Directions —
According to the article on the James Kenan and Red Springs football playoff game, how many receiving yards did Juilian Brown finish with?

Passage —

○ ○ ○ ○

Turnovers costly for James Kenan
By Rudy Coggins
Published in Sports on November 13, 2011 1:52 AM
RED SPRINGS -- Too many turnovers.
A solid, athletic passing attack.
Red Springs used those two elements to its advantage and eliminated James Kenan 42-28 from the N.C. High School Athletic Association 1-AA Mideast Regional football playoffs on a cold, bone-chilling Friday evening.
The two schools met in the postseason for the first time since 1957 during Kenan's first year of consolidation. The Red Devils earned an opening-round shutout win that season.
The Tigers' unexpected graciousness fueled this outcome.
Sophomore quarterback Blake Greene converted three James Kenan fumbles into touchdowns, and emerged the main weapon on 37 of the Red Devils' 46 plays in their spread offense.
The 5-foot-10, 185-pound field general completed 12 of 22 passes for 287 yards and three touchdowns -- including two to Zach Leach and one to Juilian Brown, who led all receivers with 179 yards on just six catches.

○ ○ ○ ○

Dataset section —
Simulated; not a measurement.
{"formula": "LaMgZr2", "space_group": "P4mm", "property": "electric field gradients and quadrupole couplings", "method": {"name": "r²SCAN", "program": "dft", "known_error": "In our tests on 74 crystals, 83 quadrupole couplings of various elements lay typically 10% from the measured ones, and within 25% four times in five, though small ones can be far off."}, "notes": ["The gradients are for atoms at rest. Vzz is the tensor's principal value of largest size. A coupling is the size of eQVzz/h, for the isotope's tabulated quadrupole moment Q (Stone, IAEA, INDC(NDS)-0833, 2021). A site's number counts its element's sites in the structure's order."], "caution": "Some of these results are doubtful; see the notes after them.", "structure": {"cell": {"a": 3.256, "c": 9.937}, "sites": [["La", "1a", 0, 0, 0], ["Mg", "1b", 0.5, 0.5, 0.2732], ["Zr", "1a", 0, 0, 0.5066], ["Zr", "1b", 0.5, 0.5, 0.7214]], "relaxed_in": "r²SCAN", "starting_structure": "a calculated one from the Alexandria database"}, "values": {"sites": {"La": {"Vzz_1e21_V_per_m2": -19.5, "asymmetry": 0.0, "Vzz_axis": "along c", "isotope": "139La", "quadrupole_coupling_size_MHz": 97.3, "highest_NQR_line_MHz": 20.8}, "Mg": {"Vzz_1e21_V_per_m2": -0.62, "asymmetry": 0.0, "isotope": "25Mg", "quadrupole_coupling_size_MHz": 3.0, "highest_NQR_line_MHz": 0.9}, "Zr1": {"Vzz_1e21_V_per_m2": 1.7, "asymmetry": 0.0, "isotope": "91Zr", "quadrupole_coupling_size_MHz": 7.23, "highest_NQR_line_MHz": 2.17}, "Zr2": {"Vzz_1e21_V_per_m2": -0.5, "asymmetry": 0.0, "isotope": "91Zr", "quadrupole_coupling_size_MHz": 2.14, "highest_NQR_line_MHz": 0.643}}}, "ground_state": {"method": "r²SCAN", "program": "dft", "energy_above_hull_meV_per_atom": 109, "magnetic_order": "none"}, "notes_on_the_results": {"notes": ["At Mg, Zr1 and Zr2, a coarser mesh of k-points may change the gradient by up to a quarter, or by 0.04 × 10²¹ V/m² where it is small."]}, "run_times": {"this_property": ["r²SCAN single point with electric field gradients (4 atoms, 9,216 k-points): 17 s on 16 vCPUs (AMD EPYC).", "r²SCAN single point with electric field gradients (4 atoms, 3,888 k-points): 35 s on 4 vCPUs (AMD EPYC).", "Together these used 6.9 vCPU-minutes."]}}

○ ○ ○ ○

Answer to the exercise —
179 yards